To be clear, the New York Mets can win with Sandy Alderson, but Alderson just cannot win with the Mets.
After five years of deteriorating baseball, among Mets fans, vitriol appears to have replaced enthusiasm. If misery loves company, Citi Field may be the most comforting place on earth.
Alderson is entering the final year of his contract, and certain critics feel only a big splash and a playoff trip can save his job. This creates a problem. Alderson continues to remind listeners that the Mets are not interested in any $100 million deals right now, and instead are looking to spread money around and address multiple positions. Detractors use those statements as ammunition against the front office and a perceived lack of interest in building a winning team.
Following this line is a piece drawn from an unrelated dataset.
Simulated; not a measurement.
{"material": "amorphous Zr₀.₉Sc₀.₁O₁.₉₅ on GaN", "family": "amorphous insulators on GaN and silicon carbide", "design": {"channel": "GaN", "host": "Zr", "guest": "Sc", "share": 0.1, "nitrogen": 0}, "what": "one periodic stack of amorphous Zr₀.₉Sc₀.₁O₁.₉₅ and GaN(0001), with two interfaces", "formula": "Ga120Sc4Zr32H18N120O79", "method": "Quenched from the melt with the learned potential PET-MAD, and partly relaxed in r²SCAN with the channel's inner planes held. The barriers use this stack's line-up, HSE06 edges for the channel, and dielectric-dependent PBE0 edges for the vibrating glass. The channel is two mirrored halves, whose backs are capped with hydrogen and face each other across a gap.", "check_against_measurements": {"summary": "Barriers for holes were compared with 18 photoemission values from three groups, mostly of simple oxides on GaN. A change of insulator within one group's values was 0.63 eV off, against 1.03 eV for predicting no change, but among the metal oxides alone it was hardly better than predicting no change. Barriers for electrons failed the same check (1.6 eV off, no better than no change), and oxynitrides, the interface's own dipole and the other properties are unchecked.", "properties": {"barrier for holes": {"bar": "missed, with an error in a change of 0.63 eV, where 0.5 was allowed and predicting no change gives 1.03", "least_change_taken_as_resolved": "0.65 eV"}}, "failed": {"barrier for electrons": "an error in a change of 1.63 eV, against a bar of 0.50 and 1.60 for predicting no change"}}, "known_limit": "Against 12 measured cases on GaN and SiC, ten of this method's conduction edges were within about 0.8 eV, as often high as low. MgO's was about 3 eV too low, and that of an oxide of Al and Ti 1.5 eV too high. So a change in the barrier for electrons between insulators was no better than predicting none.", "caveats": ["By our own rule, a cell is partly crystallised if its cations' strongest Bragg peak is over half 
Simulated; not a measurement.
{"title": "COF₂ breaking the Si–O back bond of (*O)₃SiF, on amorphous SiO₂ with 4.1 OH per nm², at site 1", "sort": "cleavage of a back bond", "process": "chemical etching, by neutral molecules or atoms in a vacuum, with no ions, light or solvent", "equation": "(*O)₃SiF + COF₂(g) → (*O)₂SiF₂ + *OCOF", "notation": "A star marks an atom that is bound to the rest of the solid, a dot a dangling bond, and (g) one molecule or atom in the gas.", "surface": "amorphous SiO₂ with 4.1 OH per nm². On the reacting Si atom, F took the place of OH. The values are those of this slab's site 1 alone, and a glass's other sites can differ widely, even with the same formula.", "molecules": ["COF₂, carbonyl fluoride"], "series": [{"series": "A molecule breaks one of a surface atom's bonds (the proton's relay: none; the surface: amorphous SiO₂ with 4.1 OH per nm²; the site: 1; the bond: to *O (a back bond); the atom's end groups: F; the atom's bonds to the solid: 3)", "what_changes": "the etchant", "here": "COF₂"}, {"series": "A molecule breaks one of a surface atom's bonds (the etchant: COF₂; the proton's relay: none; the atom's end groups: F; the atom's bonds to the solid: 3; the kind of bond: one to the solid)", "what_changes": "the surface and its site", "here": "amorphous SiO₂ with 4.1 OH per nm²; site 1; (*O)₃SiF; bond to *O (a back bond)"}, {"series": "A molecule breaks one of a surface atom's bonds (the etchant: COF₂; the proton's relay: none; the surface: amorphous SiO₂ with 4.1 OH per nm²; the site: 1; the atom's end groups at first: F; the kind of bond: one to the solid; the earlier steps' gas: HF)", "what_changes": "the number of earlier steps on that atom", "here": "0, (*O)₃SiF, bond to *O (a back bond)"}], "method": {"slab": "The slab was cut from a glass that the learned potential PET-MAD-S 1.6 quenched from the melt, and that r²SCAN+rVV10 relaxed to zero stress. Its lower part is held, and the cut bonds there are capped with H or OH. That potential chose which silanols to condense, and annealed the top, and r²SCAN+rVV10 then chose among several forms. For this record DFT relaxed all but the 34 held atoms of the slab's 100 (Si₂₉H₁₁O₅₉F), in a periodic cell of 12.05 by 12.04 Å at 91° (1.45 nm²) that is 25 Å high. The cell's sides and the held atoms' places were set beforehand, with our DFT code, another plane-wave PAW code.", "dft": "Plane-wave PAW DFT in VASP 6.6.1, with a cutoff of 500 eV, the Γ point alone, Gaussian smearing of 0.01 eV and a dipole correction. Each gas is one molecule in a box, at the same cutoff. The PAW datasets are VASP's C_GW_new, F_GW_new, H_GW, O_GW_new and Si, whose projectors are applied in real space on slabs. Structures were converged on r²SCAN+rVV10's own forces, to 0.03 eV/Å unless a doubt says otherwise, by our optimiser, in which a learned potential only chooses the next point. Each energy is then a single point from a fresh start, with its total moment held at a whole number. Where a closed shell on a slab had orbitals that polarise easily, or a narrow gap, a start with opposed moments was tried too, and a triplet if that won, if the gap was narrow or, in r²SCAN+rVV10, if one atom had filled and empty levels close together. A molecule with a small gap was tried at other total moments. Other methods began from r²SCAN+rVV10's moments, and on a slab kept an open shell's total. The lowest state is given, and that search can miss a lower one. The values in HSE06-D3(BJ), rev-vdW-DF2 and RPBE are such single points on r²SCAN+rVV10's structures, and not those methods' own minima or saddles. RPBE has no dispersion term, so can put a state that dispersion binds, as it does a large adsorbed molecule, far too high. Short launches in RPBE start each run, seed its spins, and print the charges of r²SCAN+rVV10's orbitals, which they then hold still. Their energies and forces, of which VASP can warn, aren't used.", "search": "Paths were searched with the potential PET-MAD (PET-MAD-S 1.6, learned from r²SCAN without spin), with D3(BJ) added. From 3 choices of reacting atoms it relaxed 179 poses with the bonds half made, tried to climb from 26 of them to saddles, and drove the bonds from 16 other starts, and found 15 paths, repeats included. 3 of the lowest paths were then tried in DFT. The record gives one that runs downhill from the gas if there is one, and otherwise the lowest, preferring those without side reactions. Each saddle has a negative curvature in DFT, and was followed down on both sides. A lower path, or another reaction altogether, may exist. Any barrier between the gas and the path's start wasn't searched for in DFT. Beside those counts, a second search from 40 new starts, with another learned potential, offered DFT no further path. The lowest product was also sought by a second search, from new starts.", "clusters": "A value “on a cluster” is the slab's in HSE06-D3(BJ), plus the named method's less HSE06-D3(BJ)'s on CH5F3O4Si2, which is cut from each structure around the reacting atoms, with H on its 5 cut bonds. A gas is its own cluster. Those runs are PySCF's, all-electron and scalar-relativistic (X2C), with density fitting and no counterpoise correction. The functionals are in x2c-TZVPPall with added diffuse functions, and the VV10 and rVV10 terms are evaluated on densities that were converged without them. CCSD(T) is on restricted Hartree–Fock orbitals in x2c-TZVPPall, with a frozen core, and without the empty natural orbitals that MP2 and HSE06 hardly fill. MP2 adds those orbitals and the step to x2c-QZVPPall with diffuse functions, without extrapolating. Whatever the cluster leaves out, such as most of a molecule's binding by dispersion, stays the hybrid's. As a test of the cut, the change from r²SCAN+rVV10 to HSE06-D3(BJ) in the barrier differs by 0.01 eV between cluster and slab, or 0% of that value. In six steps of deposition, ωB97M-V's values on a cluster lay a mean 0.07 eV (6%) from its values on the whole slab in our DFT code, mostly binding more, and 0.19 eV (25%) for one adsorption.", "zero_point_terms": "They are harmonic, from the vibrations of 10 atoms at and around the reacting bonds, with all the others held. DFT's are from central differences of 0.03 Å, which soften the turning of an X–H, so that a free H₂'s or HF's reads up to about 200i cm⁻¹. By an estimate on 1,800 cases, that moves a zero-point term by at most 0.02 eV (about 2% of a usual barrier), and a rate by over 0.3 decades in 4% of those with rates, and by 0.9 at most."}, "known_errors": ["Where 19 saddles from the same search were set against experiments, mostly for small molecules on silicon and metals, r²SCAN+rVV10's energy from the gas was off by 0.38 eV on average (76% of their mean size), and too low in 18. Against seven measured activation energies of eliminations from silanes, halodisilanes and germanes in the gas, r²SCAN+rVV10 with zero-point terms was off by 0.18 eV on average (8%), and missed our mark on the changes between like reactions (0.28 eV off, or about 100% of their mean size). On those molecules ωB97M-V (7%) and CCSD(T) (5%) met our marks. The highest step of one atom's removal didn't predict the measured activation energies of eight whole etches of Si and SiO₂, and missed our mark. Four of those, all by halogens or their atoms, had a stage for which no path to a stable product was found, and the other four were off by 1.0 eV on average (about 80%). These checks, and any counts of repeated searches, are from calculations in our DFT code, another code. The quickest 15 of 28 steps that were searched afresh in both codes had the same outcomes, and their r²SCAN+rVV10 barriers and other energies differed by a mean 0.012 eV (about 1%), and at most 0.04 eV. The other 13 are pending.", "In a random 32 steps with a whole barrier, a harder search from another seed moved that by a mean 0.02 eV (2%), and lowered no highest saddle by over 0.05 eV. Of eight with a partial or stray path, it lowered one by 1.05 eV (75% of those barriers' mean). Of 11 with no barrier, it gave a saddle in one. Of 127 steps that were searched with several choices of relay for the proton, which can't change the reaction energy, missed lower forms made that differ by over 0.1 eV (15% of its mean size) in seven, and by over 0.4 eV in two.", "Energies are electronic ones, extrapolated to no smearing, with no zero-point, thermal or entropy terms and no spin–orbit coupling. They hold for this slab and coverage, and the slab's size wasn't varied for this case.", "The starting slab is metastable: another search found a form of it 1.62 eV a cell lower in r²SCAN+rVV10. Where a step also lets the slab relax towards such a form, its energies include that gain."], "doubts": ["This is one patch of 1.5 nm² of one glass, whose sites differ from each other and from other patches'. It has strained small rings, and hollows about 5 Å deep.", "Some of these results are doubtful; see the notes after them."], "reacting_bonds": {"mechanism_searched": "The reacting Si atom gains F, and the O atom from which it parts gains COF.", "site_and_mechanism": "directly", "bonds_to_form": ["Si74–F103", "O63–C101"], "bonds_to_break": ["F103–C101", "Si74–O63"]}, "outcome": "One saddle was found on the path.", "values": [{"quantity": "barrier", "definition": "The energy of the saddle less that of the adsorbed complex. The path itself starts 0.09 eV above the latter, and no barrier between those two was calculated.", "eV": {"r²SCAN+rVV10": 1.86, "CCSD(T) on a cluster": 2.17, "HSE06-D3(BJ)": 2.08, "rev-vdW-DF2": 1.76, "RPBE": 2.03, "ωB97M-V on a cluster": 2.04}, "agreement": "The slab's 3 methods with dispersion span 0.32 eV, or 17% of r²SCAN+rVV10's value.", "zero_point_term_to_add_eV": {"r²SCAN+rVV10": -0.02}}, {"quantity": "saddle's energy from the gas", "definition": "The energy of the saddle less that of the reactants apart. It's negative where the saddle lies below the gas's level.", "eV": {"r²SCAN+rVV10": 1.35, "CCSD(T) on a cluster": 1.75, "HSE06-D3(BJ)": 1.68, "rev-vdW-DF2": 1.35, "RPBE": 2.23, "ωB97M-V on a cluster": 1.62}, "agreement": "The slab's 3 methods with dispersion agree on the sign, and span 0.33 eV, or 24% of r²SCAN+rVV10's value. RPBE, without dispersion, has the same sign as r²SCAN+rVV10.", "zero_point_term_to_add_eV": {"r²SCAN+rVV10": 0.0}}, {"quantity": "reverse barrier", "definition": "The energy of the saddle less that of the path's end.", "eV": {"r²SCAN+rVV10": 3.11, "CCSD(T) on a cluster": 3.45, "HSE06-D3(BJ)": 3.35, "rev-vdW-DF2": 2.98, "RPBE": 3.42, "ωB97M-V on a cluster": 3.29}, "agreement": "The slab's 3 methods with dispersion span 0.37 eV, or 12% of r²SCAN+rVV10's value.", "zero_point_term_to_add_eV": {"r²SCAN+rVV10": -0.02}}, {"quantity": "largest rise", "definition": "Each method's own largest rise from one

The Mets have reportedly reached out to the agents of former All-Stars outfielder Corey Hart and shortstop Rafael Furcal — neither of whom played a game in the majors last season. Fans and bloggers have roundly rejected both players as acceptable solutions. Hart and Furcal certainly aren’t the sexiest names on the market, but both represent potential upgrades at their positions.
This front office came in with a Moneyball reputation, and despite several low-cost, decent-return signings, plummeting approval ratings suggest the fanbase isn’t satisfied. The fact is, Alderson doesn’t care what fans think. He isn’t paid to care what fans think. The Wilpons tasked Alderson with shedding dead weight contracts and building a winner. While Bobby Bonilla’s deferred money isn’t going anywhere, the team finally has money to spend and a rebuilt farm system. Mission Accomplished.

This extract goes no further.